When I start the next stage my gun has stopped shooting huge invisible explosions and has returned to pea-shooter mode.


The best part of Majyuuou is that when I shoot the zombies on the second level just right, their heads blow right off. They keep coming at me of course, and don't seem in any way impaired by having lost their heads, but it's the little things that count. By "just right" of course I mean "at all," because even if I shoot them in the feet by hopping just barely up from below, their heads still blow off on the first shot. This is one impressive firearm!
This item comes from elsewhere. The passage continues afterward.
4.09, 41.18], [5.12, 4.59, 40.59], [3.55, 2.89, 39.16], [1.36, 3.37, 38.57], [6.87, 2.11, 38.45], [4.8, 4.71, 38.33], [2.59, 5.21, 37.74], [1.02, 3.51, 36.31], [7.13, 4.0, 35.72], [4.34, 2.73, 35.61], [2.27, 5.34, 35.49], [8.37, 5.83, 34.89], [6.79, 4.09, 33.45], [4.64, 4.44, 32.85], [1.76, 3.41, 32.68], [8.0, 5.95, 32.62], [5.15, 2.41, 32.01], [4.3, 4.5, 30.6], [2.08, 4.56, 30.08], [7.45, 3.94, 29.63], [4.89, 2.36, 29.82], [2.67, 2.63, 29.44], [6.72, 8.59, 50.43], [4.6, 9.0, 49.87], [1.87, 7.55, 49.65], [7.35, 6.77, 49.59], [5.07, 6.87, 49.07], [4.28, 8.99, 47.66], [2.03, 9.33, 47.2], [7.56, 8.05, 47.0], [4.76, 6.93, 46.8], [2.6, 7.32, 46.26], [1.68, 9.48, 44.85], [7.1, 6.05, 44.26], [5.0, 8.69, 44.15], [2.24, 7.39, 44.03], [8.33, 7.88, 43.43], [6.77, 6.19, 42.01], [4.57, 6.67, 41.41], [2.47, 9.31, 41.3], [8.01, 8.01, 41.18], [5.81, 8.5, 40.59], [4.24, 6.81, 39.16], [2.05, 7.29, 38.57], [7.56, 6.02, 38.45], [5.49, 8.63, 38.33], [3.28, 9.12, 37.74], [1.71, 7.43, 36.31], [7.82, 7.91, 35.72], [5.03, 6.64, 35.61], [2.96, 9.25, 35.49], [9.06, 9.74, 34.89], [7.44, 7.96, 33.46], [5.3, 8.43, 32.83], [2.46, 7.29, 32.67], [8.73, 9.95, 32.62], [5.78, 6.33, 31.98], [4.92, 8.54, 30.62], [2.65, 8.53, 30.18], [8.16, 7.82, 29.91], [5.39, 6.36, 29.77], [3.21, 6.71, 29.36], [7.41, 12.5, 50.43], [5.29, 12.92, 49.87], [2.56, 11.46, 49.65], [8.04, 10.68, 49.59], [5.76, 10.79, 49.07], [4.97, 12.91, 47.66], [2.72, 13.25, 47.2], [8.25, 11.97, 47.0], [5.45, 10.85, 46.8], [3.29, 11.23, 46.26], [2.37, 13.39, 44.85], [7.79, 9.96, 44.26], [5.69, 12.61, 44.15], [2.93, 11.3, 44.03], [9.02, 11.79, 43.43], [7.46, 10.1, 42.01], [5.27, 10.58, 41.41], [3.16, 13.23, 41.3], [8.71, 11.92, 41.18], [6.5, 12.41, 40.59], [4.93, 10.72, 39.16], [2.74, 11.2, 38.57], [8.25, 9.94, 38.45], [6.18, 12.54, 38.33], [3.97, 13.04, 37.74], [2.41, 11.34, 36.31], [8.52, 11.82, 35.72], [5.72, 10.56, 35.61], [3.66, 13.16, 35.49], [9.75, 13.66, 34.89], [8.15, 11.9, 33.52], [5.92, 12.25, 32.89], [3.14, 11.16, 32.78], [9.5, 13.65, 32.57], [6.47, 10.25, 32.08], [5.54, 12.41, 30.69], [3.68, 12.87, 29.6], [8.78, 11.72, 30.27], [6.25, 10.38, 29.72], [4.56, 11.42, 28.41]], "largest_force_eV_per_A": 0.066}, "notes_on_the_results": {"known_limit": "Our DFT code often warns that a k-mesh, which is shifted off Γ, lacks the crystal's symmetry. For 107 bulk crystals with that warning, the HSE06 gaps were within 0.1 eV of VASP's. Its effect on the slabs is untested. ", "warnings": ["AgSbF₆'s bare levels, and so the dipole, are those of its partly filled plane, and may be far from a real surface's. So may the line-up, where the crystals hardly bond.", "The joined cell has rearranged, moving an atom of Ag in AgSbF₆ by 2.1 Å, and another search could end elsewhere.", "AgSbF₆ relaxed to a volume 6% under that of the measured structure from which it started."]}, "run_times": ["structure search with the learned potential PET-MAD and D3 (352 atoms): 1,851 s on 16 vCPUs (AMD EPYC).", "r²SCAN+rVV10 potentials and edges of a bulk crystal in our DFT code, 2 runs (5 to 32 atoms): 5 to 9 s each on 16 vCPUs (AMD EPYC).", "HSE06 band edges of a bulk crystal in our DFT code (32 atoms): 10 s on 60 vCPUs (AMD EPYC).", "HSE06 band edges of a bulk crystal in our DFT code (5 atoms): 6 s on 16 vCPUs (AMD EPYC).", "r²SCAN+rVV10 relaxation of a slab in our DFT code, 2 runs (352 atoms): 852 to 3,612 s each on 60 vCPUs (Intel Xeon).", "r²SCAN+rVV10 single point of a slab in our DFT code (352 atoms): 1,352 s on 60 vCPUs (Intel Xeon).", "r²SCAN+rVV10 relaxation of a slab in our DFT code, 2 runs (160 to 192 atoms): 326 to 611 s each on 16 vCPUs (AMD EPYC).", "r²SCAN+rVV10 single point of a slab in our DFT code, 2 runs (160 to 192 atoms): 255 to 261 s each on 16 vCPUs (AMD EPYC)."]}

After I take a cargo elevator back up, I shoot a naked lady riding a California Raisin in the head until she explodes and leaves me a red gem. The red gem turns me into a moth/gargoyle who shoots little scythes, or, if I charge up, I can shoot suns. These massive tools of artillery are used in the next stage to destroy sunflowers and tiny fairies, which is not any joking matter, because sunflowers and fairies hate moth/gargoyles. There are caterpillars who can shoot laser beams at me, which is a skill that I had not realized caterpillars possessed, not even caterpillars birthed in the everlasting terror of the pit of Acheron. But I am a bad-ass so I can do cartwheels, which cancels out the lasers (obviously).


A later level on my quest to most stygian Gehenna takes place on top of a freight train, presumably because the hell-demons need to be well supplied with things like milk and Flamin' Hot Chee-tos. I fight atop this train after I have already morphed into the Green Goblin, which I did by slaughtering a giant Mode 7 eyeball in the level before this one.

Have I mentioned that, in general, I'm having a hard time of this? For a shape-shifting beefcake with a new pair of hi-top Keds I am surprisingly immobile, especially compared to the seemingly standard-issue red fireballs that nearly everything in this world seems to shoot at me. The enemies move way faster than I can and in my obligatory post-miniature-Cody forms I am a clumsy fat beast who cannot help but be damaged by all manner of projectiles. I also can't change the direction of my jump, which I guess adds some realism since I can't change the direction of my jump in real life. What I can do, however, is jump again in mid-air, which I guess makes a little sense in that it totally does not make any sense at all.

Other vexing grotesqueries that I encounter on my whirlwind journey to the infernal hellfires of jahannan:

  • Goddamned bats
  • Giant flying centipede

At the end of the game, after destroying a stupid, impossible boss, I am presented with a fascinating cutscene in which I read two lines of dialogue and then listen to the sound of me brutally murdering my own daughter with invisible bullets. The Internet says that there is a "good" ending, which you get if you collect the end-of-stage gems in a certain color order.

But for my money, any ending that culminates in my utter destruction of archfiend Mephistopheles in the abode of the damned and then the cold-blooded murder of the whiny girl that drug me through a relentless gauntlet of pigwidgeons, loup-garous, and flibbertigibbets all the way here to save her blonde-headed ass is the real Best Ending.


I am miniature Cody, King of Demons!